8. Admit it: do you read quest text or not?

I freely admit that most of the time I do not.  There are two distinct kinds of questing for me… busy work and epic quest chains.  The busy work like Kill X things, deliver this to that, retrieve this doodad…  I really don’t pay attention to at all.  In general I try to skim every quest I get to see if it is going to be an interesting one or not.  If something catches my eye in this skimming process I go ahead and read the entire thing.  I have gotten really spoiled by modern games with voice acted content.  I will stop and listen to every last acted word when a quest is delivered like that, however if you are giving me a wall of text I skim it for the relevant bits and then move on.  The primary time I end up reading every last line is when you get one of those quests that doesn’t work the way you think it should.

If you can believe it I am actually better about reading quest text today than I used to be.  During the early days of WoW I would far rather grind mobs than do quests at all.  This was the side effect from coming through a long line of games where the quests didn’t really matter.  Everquest was a massive misnaming of that game, because in reality you never encountered quest unless you dug for them by “hailhumping” every mob in a zone until one of them responded with a keyword that signaled there was a quest.  Instead I preferred to just go out and slaughter entire zones rather than hunt for the one clue that started a quest that was more than likely just a “bring me X things” that you got from killing mobs anyways.  It also depends on the game, in a game like The Secret World I read every last bit because I know not doing so will come around to bite me in the end.

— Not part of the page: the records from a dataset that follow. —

crystal; symmetry; system; method; remark; result
SrPtPd3 intermetallic; Cmmm; -; ML-r2SCAN+rVV10; -; heat of formation -0.47 eV/atom
Ni2Ca4Te3O15; C2/c; -; ML-r2SCAN meta-GGA; -; heat of formation -1.98 eV/atom
Ti3Pd5 on Si(001); -; -; ML-r2SCAN meta-GGA; -; interface energy per unit area -0.01 J/m2
KCrSnTe4; Pm; (010) surface; ML-r2SCAN meta-GGA; -; E_surf 0.29 J/m2
indium scandium oxide (InScO3); R3m; -; ML-r2SCAN meta-GGA; -; static dielectric constant κ 13.4
SnPdRu2O8; P63/m; -; ML-r2SCAN meta-GGA; without LO-TO splitting; highest Γ-point phonon frequency 758 1/cm
orthorhombic CsCuO (110)/cubic FeSi (100) heterojunction; -; -; ML-r2SCAN+rVV10 with HSE06 band edges; -; valence band offset of CsCuO with respect to FeSi 0.13 eV
GeMoS4; P-6m2; sulfur-site vacancy; ML-HSE06 hybrid DFT; further charges may be stable; (0/−1) thermodynamic transition level above the valence band edge 0.83 eV
VSiNiBi; P21/m; -; ML-r2SCAN meta-GGA; -; plasma energy ħω_p (r2SCAN) 3.09 eV
zinc phosphide (ZnP2); P21/c; sodium at an interstitial site; an ML model of the study of a defect (r2SCAN, against HSE06's band edges); further charges may be stable; defect formation enthalpy at mid-gap EF under the growth conditions most favourable to the defect 1.04 eV
(210) Zn2GeO4 surface; Pnma; -; ML-r2SCAN+rVV10; -; E_vac − E_VBM 7.43 eV
Hf3Zr3ZnBi2 intermetallic; I4mm; -; ML-r2SCAN+rVV10; -; predicted energy gap 0.00 eV
CaC2; I4/mmm; (001) surface, from the bulk band edges; ML-r2SCAN meta-GGA; -; E_vac − E_VBM 6.16 eV
Zr-Sc-Te-Ge-O glass (cation ratio Zr:Sc:Te:Ge = 63:23:9:5); -; -; ML-r2SCAN+rVV10; a learned potential made the glass; formation energy relative to the pure elements -3.36 eV/atom
amorphous Si59Ti41 oxide; -; -; ML-HSE06 hybrid DFT; a learned potential made the glass; predicted band gap Eg including band-tail states 4.60 eV
amorphous Lu35Si25Ge21B19 oxide; -; -; ML-r2SCAN+rVV10; a learned potential made the glass; ρ 5.18 g cm⁻³
Cu (001) in contact with YF3 (010); -; -; ML-r2SCAN+rVV10; this method failed a lab check; ideal work of separation 0.42 J/m2
Ce2Rh5Cu5 intermetallic; Pmmm; (101) face; ML-r2SCAN meta-GGA; -; electron work function 3.93 eV
sodium gallium technetium hydride (Na4Ga2TcH17); R32; -; ML-r2SCAN meta-GGA; -; me* 2.63 m_0
tetragonal BaTe2 (101)/rhombohedral NaHoS2 (10-14) heterojunction; -; -; ML-r2SCAN+rVV10 with HSE06 band edges; 4f levels left out; valence band offset of BaTe2 with respect to NaHoS2 1.56 eV
B-Te-O glass (cation ratio B:Te = 58:42); -; -; ML-r2SCAN+rVV10; a learned potential made the glass; Young modulus 44.3 GPa
aluminum bismuth arsenide (Al4Bi3As); I-42m; (102) face; ML-r2SCAN+rVV10; -; E_vac − E_VBM 4.85 eV
Rh (001) in contact with LaGaO3 (010); -; -; ML-r2SCAN+rVV10; this method failed a lab check; ideal work of separation 2.41 J/m2
Cd4Te3Se; Pmm2; carriers: both; ML-HSE06 with spin-orbit coupling where it matters, averaged at 300 K, over all directions; -; HSE06 mean hole effective mass mh* 0.46 m_0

9. Are there any regrets from your time in game?

I am sitting here trying to think of something, but really nothing major comes to mind.  I know there have been times where I wished things had ended better with various people regarding the games.  When you lead a guild and lead a raid there is always drama surrounding it.  There are various events brought on by the game, and raiding that I wished would have maybe ended on better terms.  However I don’t really dwell on them enough to consider them regrets.  For the most part everything I have experienced through games, has lead me to be the gamer  and blogger I am today.  I tend to focus on the journey and not the goals.  Sure there are little baubles and trinkets along the way that I kinda wish I had gotten, but for the most part I can always go back and obtain them later.

The only thing I really wish I had done was complete my shadowmourne.  I am up to the part where I need to collect the various bits from the different encounters in Icecrown, but I have never actually gone back and made an effort to do it after the close of Wrath.  Ultimately it just didn’t seem important enough to hassle a bunch of people into doing.  It is not the sort of thing I really dwell upon but it would have been nice to complete that legendary eventually.  I would still love to see a set of bindings drop for Thunderfury, but that is less about me or more about me wanting to make sure SOMEONE from LNR gets some.  We raided Molten Core every single week for two years and never saw so much as a single binding drop.

10. What effects has Warcraft had on your life outside gaming?

Other than it making my wife occasionally grump and want to pull the plug from the back of my PC, I have to say overall the experience has been a positive one.  There are so many friends that I would not have today were it not for this game.  My blog for example started entirely out of a love of World of Warcraft and over time morphed into a love of all gaming.  My twitter community, my blogger friends, the massive group of people that makes up House Stalwart and even the Blaugust event that is going on right now and is so amazingly successful…  none of this would have happened were it not for World of Warcraft and the connections I made while playing it.  As a result, even if I fall out of love with the game, I have to respect the effect it has had on my life and the great lives I have met in the process.